▶ WORK ORDER:
Take every line from the data that has the word "smallest" in it.

[Collected data]
- - - - - - -
Simulation summary

Formula & Symmetry & Theory & Static dielectric constant & measured \\
\hline
GdBiO$_4$ & P2$_1$/c & r²SCAN and HSE06 & 18 & - \\
tavorite-type V(PO$_4$)F & - & r²SCAN+U and HSE06 & 16 & - \\
K2Se2O7 & C2/c & r²SCAN & 6 & - \\
BaSrMgWO$_6$ & F-43m & r²SCAN & 25 & - \\
MgAgP & F-43m & r²SCAN & 20 & - \\
θ-Al2O3 & C2/m & r²SCAN & 8 & Al2O3 (phase not stated): static permittivity 10 (ceramic, 298 K) \\
BaLa2Sc2O7 & P42/mnm & r²SCAN & 25 & - \\
Ba$_2$CuZnO$_4$ & P4/mmm & r²SCAN and HSE06 & 11 & - \\
brucite Mg(OH)$_2$ & P-3m1 & r²SCAN and r²SCAN+rVV10 & 7 & static permittivity 7 (powder) \\
wurtzstannite Cu$_2$CdGeS$_4$ & - & r²SCAN & 10 & - \\
Ba$_2$PtF$_6$ & Cmce & r²SCAN & 7 & - \\
Ca3AlSb3 & Pnma & r²SCAN and r²SCAN+rVV10 & 17 & - \\
Mg(H$_2$PO$_4$)$_2$·2H$_2$O & P2$_1$/c & r²SCAN and r²SCAN+rVV10 & 5 & - \\
RbSmS$_2$ & R-3m & r²SCAN and r²SCAN+rVV10 & 12 & - \\
Bi$_2$Se$_3$ & C2/m & r²SCAN and r²SCAN+rVV10 & 45 & Bi2Se3 (rhombohedral layered (tetradymite type), R-3m): static permittivity 100 (single crystal, in the basal plane, 300 K, far-infrared reflectivity) \\
V$_2$WO$_6$ & P4$_2$/mnm & PBEsol+U & 51 & - \\
Na$_5$OsO$_6$ & C2/m & PBEsol+U & 18 & - \\
Sr$_3$Ga$_2$O$_6$ & I4/mmm & r²SCAN & 15 & - \\
ordered MgSe$_{0.75}$S$_{0.25}$ & Pmn2$_1$ & r²SCAN and r²SCAN+rVV10 & 7 & - \\
GaVO$_4$ & Cmcm & r²SCAN & 10 & - \\
ZnFeSnO4 & Imma & r²SCAN+U and HSE06 & 10 & - \\
Cu2SiS3 & Imm2 & r²SCAN & 11 & - \\
Rb$_4$CaBr$_6$ & R-3c & r²SCAN and r²SCAN+rVV10 & 5 & - \\
NaLuCl$_4$ & Pbcn & r²SCAN and r²SCAN+rVV10 & 6 & - \\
DFT results

BaTe3 (space group P-421m, tetragonal), +1.2% uniaxial strain parallel to [100] | PET-OMat-S (machine-learned potential) | volume per atom 35.9 Å3/atom
Cu2Cd3P10 (space group R3m), -1% uniaxial strain along [1-100] | DFT-PBEsol | volume per atom 18.8 Å3/atom
WNbAs2P2 (space group Cm, monoclinic), +1.5% uniaxial strain parallel to [001] | DFT (r2SCAN) | volume per atom 16.7 Å3/atom
Sn2PbS3 (space group P-3m1) | DFT-PBEsol | volume per atom 24.3 Å3/atom
beta-TeO3, P = 15 GPa | DFT-PBE | volume per atom 10.7 Å3/atom [measured: TeO3 (R-3c) at ambient pressure: volume 11.27 Å³/atom (diffraction)]
ZnCaC2O6 (space group R-3, rhombohedral) | DFT (r2SCAN) | volume per atom 10.8 Å3/atom
cuprite Cu2O, +1.5% uniaxial strain parallel to [001] | rigid-ion Morse (force field) | volume per atom 13.0 Å3/atom [measured: unstrained Cu2O (Pn-3m): volume 12.97 Å³/atom (diffraction)]
Nb2CN (space group Imma, orthorhombic) | PET-OMat-S (machine-learned potential) | volume per atom 11.3 Å3/atom
NiCoHfSi2 (space group I-4m2, tetragonal), (001) plane strained biaxially by -2.4% | DFT (r2SCAN) | volume per atom 12.8 Å3/atom
HfGeN2 (space group P4/nmm, tetragonal) | DFT-PBE | volume per atom 13.5 Å3/atom
WZrC2 (space group P-6m2, hexagonal), (0001) plane strained biaxially by +1.2% | DFT-PBEsol | volume per atom 11.7 Å3/atom
BiLiI4 (space group Imma, orthorhombic), (001) plane strained biaxially by -0.5% | PET-OMat-S (machine-learned potential) | volume per atom 40.6 Å3/atom
TlWK2F6 (space group Fm-3m, cubic) | rev-vdW-DF2 | volume per atom 20.5 Å3/atom
ZnPbTe2 (space group P3m1, trigonal) | DFT (LDA) | volume per atom 27.4 Å3/atom
Ni13Y3B2 (space group P6/mmm, hexagonal), P = 1.5 GPa | DFT-PBEsol | volume per atom 12.2 Å3/atom
GeSi5N8 (space group R-3m, rhombohedral) | DFT-PBEsol | volume per atom 8.6 Å3/atom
DFT results

## VGeP (space group P4/nmm)
HISS results
density of states within about 0.2 eV of the Fermi level: 0.127 states/eV per atom
shear modulus (Hill average): 139.5 GPa
Young's modulus (Hill average): 332.4 GPa
elastic constant C11: 364.9 GPa
elastic constant C12: 90.90 GPa
elastic constant C13: 61.28 GPa

## KTiF2Cl2 (space group P4/mmm)
r2SCAN-L results
net magnetic moment: 0.17 μB per atom

## tetragonal cadmium mercury zinc telluride CdHgZn₂Te₄ (space group I-4)
DFT-PBEsol results
mean electron effective mass: 0.04 electron masses

## cubic intermetallic LiTaIrAl (space group F-43m), +4.5% equibiaxial strain in (001), other strain components zero
hybrid DFT (HSE06) results
calculated smallest direct gap: 1.849 eV

## Cs2RbBr3F6 (space group C2/m)
hybrid DFT (HSE06) results
mean electron effective mass: 0.97 electron masses

## Ga2Al3P3Sb2 (space group R3m)
DFT (r2SCAN) results
remark: without LO-TO splitting
highest zone-center phonon frequency: 440 cm⁻¹

## monoclinic Sb₃GaS₄Te₂ (space group Cm)
HISS results
volume: 34.2 Å³ per atom

## tetragonal intermetallic Nb₃IrPd₂ (space group P4/mmm)
PET-OMat-S (machine-learned potential) results
formation energy: -0.38 eV per atom

## cubic intermetallic La₃CoSn (space group Pm-3m)
DFT-PBEsol results
remark: without LO-TO splitting
highest zone-center phonon frequency: 134 cm⁻¹

## orthorhombic intermetallic La₆Cd₃In (space group Pmm2)
hybrid DFT (HSE06) results
remark: doubtful
density of states within about 0.2 eV of the Fermi level: 0.869 states/eV per atom

## ScInCO (space group P63mc)
DFT-PBEsol results
formation energy: -1.12 eV per atom

## rhombohedral KNaSe₆At₂ (space group R3)
hybrid DFT (HSE06) results
calculated smallest direct gap: 1.994 eV

## monoclinic HgZn₄SeTe₄ (space group Cm)
hybrid DFT (HSE06) results
lowest optical phonon at the zone centre (negative if imaginary): 29.62 cm⁻¹

## tetragonal ZnGa₂SiN₄ (space group I-42m)
G0W0+BSE results
refractive index at 589 nm with excitons: 2.248

## tetragonal hafnium tantalum tungsten silicide Hf₄TaW₃Si₄ (space group I-42m), (001) plane strained biaxially by -1.5%
mTASK results
calculated band gap: 0.00 eV

## trigonal intermetallic SrCaAu₂Ga₂ (space group P-3m1)
DFT-PBEsol results
lowest optical phonon at the zone centre (negative if imaginary): 56.82 cm⁻¹

## Sc2HfIr2 (space group P-3m1)
DFT (LDA) results
remark: without LO-TO splitting
highest zone-center phonon frequency: 265 cm⁻¹

## LiSrCuCl5F (space group P1)
DFT (r2SCAN) results
formation energy: -1.81 eV per atom

## zinc-blende manganese(II) telluride
DFT-PBEsol results
remark: without LO-TO splitting
highest zone-center phonon frequency: 187 cm⁻¹
measured: MnTe (F-43m): highest zone-centre phonon 190 cm⁻¹ (film, 17 K, Raman scattering)

## AgGaSe2 (space group P-4m2), +2.4% uniaxial strain along [110]
DFT (r2SCAN) results
energy relative to the unstrained cell: 1.231 meV/atom
uniaxial stress, positive in tension: 0.703 GPa

## K3In2I5 (space group I4/mmm)
DFT-PBEsol results
elastic Debye temperature: 121.1 K

## HfSn3S3Se5 (space group P3m1), +1.5% uniaxial strain along [11-20]
LDA (VWN) results
calculated band gap: 0.36 eV

## trigonal indium gallium aluminum nitride InGa₃Al₄N₈ (space group P3m1)
PET-MAD-S 1.6 (machine-learned potential) results
mean lattice thermal conductivity at 300 K: 95.72 W/(m K)
lattice thermal conductivity across the c axis at 300 K: 122.3 W/(m K)
lattice thermal conductivity along the c axis at 300 K: 42.66 W/(m K)
mean lattice thermal conductivity at 300 K with a single isotope of each element: 99.96 W/(m K)

## trigonal intermetallic TiWAu (space group P-3m1)
PET-OMAD-S (machine-learned potential) results
volume: 15.9 Å³ per atom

Simulation summary

HSE06 predicts that ZnRhSr (100) [P4/nmm] (film thickness 11.2 Å) (remark: doubtful: it includes the strain energy of another functional's geometry) has an E_surf of 0.87 J m⁻². LDA gives Pt5Fe (10-10) [P-62m] (film thickness 8.2 Å) (remark: doubtful: it includes the strain energy of another functional's geometry) an E_surf of 2.69 J m⁻². MS1 gives PdTi5 (110) [P4/mmm] (film thickness 4.1 Å) (remark: doubtful: it includes the strain energy of another functional's geometry) an E_surf of 1.79 J m⁻². HSE06 gives Hf3BSe3 (010) [P21/m] (film thickness 7.1 Å) (remark: doubtful: it includes the strain energy of another functional's geometry) an E_surf of 1.50 J m⁻². HSE06 gives Sn4CuAuCo2 (10-10) [P-3m1] (film thickness 7.0 Å) (remark: doubtful: it includes the strain energy of another functional's geometry) an E_surf of 1.03 J m⁻². r²SCAN gives Ga2InSc2N5 (001) [C2/m] (film thickness 9.9 Å) an E_surf of 1.96 J m⁻². SCAN+rVV10 gives Sn2RhCa (001) [Cmcm] (film thickness 11.2 Å) (remark: doubtful: it includes the strain energy of another functional's geometry) an E_surf of 1.13 J m⁻². TM predicts that NiSrSi2 (10-10) [R-3m] (film thickness 5.6 Å) (remark: doubtful: it includes the strain energy of another functional's geometry) has an E_surf of 1.50 J m⁻². r²SCAN gives RhSr2 (110) [Fm-3m] (film thickness 10.2 Å) an E_surf of 0.61 J m⁻². r²SCAN predicts that CuRbTe3 (001) [C2/c] (film thickness 7.7 Å) has an E_surf of 0.17 J m⁻². HSE06 gives Ga5AgCa6 (010) [Cmmm] (film thickness 15.3 Å) (remark: doubtful: it includes the strain energy of another functional's geometry) an E_surf of 0.69 J m⁻². r²SCAN gives Ga2Te5 (101) [I4/m] (film thickness 15.4 Å) an E_surf of 0.29 J m⁻². HSE06 gives the (100) surface of MgNi2P2 [I4/mmm] (9.6 Å film) (remark: doubtful: it includes the strain energy of another functional's geometry) an E_surf of 1.13 J m⁻². GGA-PBEsol predicts that MnHf5Sb2 (101) [I4/mcm] (film thickness 12.2 Å) has an E_surf of 1.78 J m⁻². GGA-PBEsol predicts that the (001) surface of RhPt2Pd8 [C2/m] (11.8 Å film) has an E_surf of 2.23 J m⁻². HSE06 predicts that the (11-20) surface of GdB2 [P6/mmm] (8.2 Å film) (remark: doubtful: it includes the strain energy of another functional's geometry) has an E_surf of 1.93 J m⁻². LDA gives PdBa2Se (11-20) [R-3m] (film thickness 9.1 Å) (remark: doubtful: it includes the strain energy of another functional's geometry) an E_surf of 0.64 J m⁻². SG4 gives the (110) surface of Y2AuP2O [C2/m] (7.7 Å film) (remark: doubtful: it includes the strain energy of another functional's geometry) an E_surf of 1.20 J m⁻². r2SCAN+rVV10 predicts that Ga5CuCo4 (110) [P4/mmm] (film thickness 8.0 Å) (remark: doubtful: it includes the strain energy of another functional's geometry) has an E_surf of 1.67 J m⁻². GGA-PBEsol predicts that CdMgSeTe (010) [Cc] (film thickness 4.4 Å) has an E_surf of 0.29 J m⁻². MACE-MPA-0+D3(BJ) (machine-learned potential) predicts that BiAlCa2O6 (010) [P21/c] (film thickness 5.6 Å) has an E_surf of 1.15 J m⁻². GGA-PBEsol gives the (110) surface of FePt5Zn4 [P4/mmm] (6.0 Å film) an E_surf of 1.96 J m⁻². r²SCAN gives the (11-20) surface of Zr4Sn2CN [P-3m1] (6.6 Å film) an E_surf of 1.78 J m⁻². r²SCAN gives the (11-20) surface of Sc2SiSe [R-3m] (5.7 Å film) an E_surf of 1.48 J m⁻².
- - - - - - -
▶ WRITTEN SOLUTION:
calculated smallest direct gap: 1.849 eV
calculated smallest direct gap: 1.994 eV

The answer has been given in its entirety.